Not only does the facility largely fail to meet the CHP’s operational needs, Proctor said, but plumbing problems on Wednesday prevented him from hosting a press conference there announcing plans to design and build a new facility.
“How fitting, right,” Proctor jokingly said.
In spite of those plumbing issues, Proctor said he felt elated knowing that years of collaborative efforts at the local and state level had recently resulted in the allocation of more than $40.3 million to build a 27,481-square-foot building in El Centro.
The single-story facility, which is not projected to be completed until 2021, will be located near the southwest corner of Fourth Street and Wake Avenue and will include an automotive service area, secured parking for patrol vehicles and public parking.
Additional amenities will include an expanded locker room, fuel island, truck/bus citation area, emergency generator, communications tower with radio vault, landscaping and utilities.
“We’re going to be able to do more with what we have,” Proctor said.
Aside from the additional office space and amenities, the new facility will also be engineered to withstand earthquakes.
The facility’s proposed design renderings also stand to greatly benefit the agency’s dispatchers. Currently, dispatchers are housed in an area of the existing facility that is subjected to prolonged exposure to the sun during the summer months.
The facility’s funding was made available with the recent passing of the state’s $190.4 billion budget and the advocacy of both Sen.
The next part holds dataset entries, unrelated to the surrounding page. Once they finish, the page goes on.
Computed values

Crystal	System	Method	Remark	Result
HfMgO₃/4H-SiC gate stack	-	dielectric-dependent PBE0	a learned potential made the glass	calculated forbidden gap width of the dielectric 6.166 eV
crystalline TiWC2 on amorphous ZrO2 with 2 O/nm² between them	-	r2SCAN meta-GGA	a learned potential made the glass	vacuum WF of the gate electrode with the dielectric removed 5.147 eV; unrelaxed work of separation 2.766 J/m2
Mg0.0625Zn0.9375Se/GaSb0.0625As0.9375 heterojunction on GaSb0.0625As0.9375(110)	-	HSE06 + SOC	this method failed a lab check: barrier for electrons	band offset CBM(GaAs₀.₉₃₇₅Sb₀.₀₆₂₅) − CBM(Zn₀.₉₃₇₅Mg₀.₀₆₂₅Se) -0.116 eV
rocksaline MgMoN₂(101̄2)/monoclinic Al₂O₃(100) interface	-	r2SCAN+rVV10	-	interface separation energy 0.91 J/m2; closest atomic contact across the interface 1.95 Å; interfacial dipole energy -0.12 eV
Cl on an interstitial site at the C54-TiSi₂(311)/Si(111) interface	1.3×10¹⁴ atoms/cm²	r2SCAN meta-GGA	another sort of site lies lower; an idealized interface; this method failed its lab check	Schottky barrier height for electrons 0.29 eV; φB,p 0.49 eV
P-4m2 AlInAs2(001) [zincblende (100)] on C2/m Ga2O3(100)	-	r2SCAN+rVV10	-	interface separation energy 0.62 J/m2; closest atomic contact across the interface 2.26 Å; interfacial dipole energy 0.14 eV
hexagonal NbN(101̄1)/hexagonal MoS₂(0001) interface	-	r2SCAN+rVV10	-	closest atomic contact across the interface 2.46 Å; interfacial dipole energy -1.26 eV
Fm-3m Co2MnSi(110) on P63/mmc LiO(11-20)	-	r2SCAN+rVV10 with HSE06 band edges	this method failed a lab check: a barrier's change between two metals on one substrate	n-type Schottky barrier height 1.35 eV; p-type Schottky barrier height 3.02 eV
MoNi₃ on top of GaP(001)	-	r2SCAN meta-GGA	-	areal energy density of the interface 0.40 J/m2
fluorite CaF₂(111)/rhombohedral Al₆Ge₅(112̄0) interface	-	r2SCAN+rVV10	-	interface separation energy 0.61 J/m2; closest atomic contact across the interface 1.78 Å; interfacial dipole energy -1.51 eV
cubic CsHgF₃(100)/cubic MgS(100) interface	-	r2SCAN+rVV10	-	interface separation energy 1.53 J/m2; closest atomic contact across the interface 1.89 Å; interfacial dipole energy -0.40 eV
Ga(010) coating on lithium niobate-structured LiNbO₃(112̄0)	-	r2SCAN+rVV10	-	interfacial distance 1.69 Å
monoclinic Ni₃Sn₄(001)/TaN(101̄0) (P6̄m2) interface	-	r2SCAN+rVV10	-	interface separation energy 1.97 J/m2; closest atomic contact across the interface 1.93 Å; contact potential difference V_CPD -1.03 eV
P4/mmm FePt(101) on P42/mnm IrO2(101)	-	r2SCAN+rVV10	-	interface separation energy 3.09 J/m2; closest atomic contact across the interface 1.85 Å; contact potential difference V_CPD -0.57 eV
tetragonal TeO₂(101)/cubic ZrN(100) interface	-	r2SCAN+rVV10	this method missed its lab check	bulk static dielectric constant of the film material along the film normal 21.9; electronic contribution to the film material's bulk dielectric constant along the normal 5.22
orthorhombic ZrSi(010)/orthorhombic CaZrO₃(100) interface	-	r2SCAN+rVV10 with HSE06 band edges	this method failed a lab check: a barrier's change between two metals on one substrate	n-type Schottky barrier height 1.25 eV; p-type Schottky barrier height 4.39 eV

Ben Hueso, D-San Diego, and Assemblyman Eduardo Garcia, D-Coachella, both of whom were on hand Wednesday.
Hueso said local CHP personnel deserved praise for continuing to operate out of the existing facility and addressing the needs of an area the size of Imperial County.
Hueso also thanked local officials for making their desires known to both him and Garcia through the years, allowing the pair to better advocate in Sacramento on behalf of local constituents.
“It means that we’re able to coalesce around things that are vital to you in this county,” Hueso said.
The job of statewide office holders is to pass policies reflective of their respective district’s needs and bring home their fair share of the state’s revenue, Garcia said.
The $40 million public safety investment is a considerable one, he said, and represents a tremendous amount of coordination at the local level and in Sacramento.
“It is hoped that it will also stay here when it comes to the contract or when it comes to building the facility,” Garcia said.
On Wednesday, El Centro Mayor Cheryl Viegas-Walker also thanked the CHP for the training opportunities it has provided local law enforcement personnel.
With the recent passage of Proposition 64, the Adult Use of Marijuana Act, additional training of local law enforcement personnel by the CHP should help enhance impaired driving enforcement initiatives, she said.
The proposed CHP facility’s funding comes at a time when the city of El Centro is also looking to build a new station for its Police Department.
“We hope to learn from you as you move forward with this construction, on things we can perhaps learn and incorporate in our design of our facility,” Viegas-Walker said.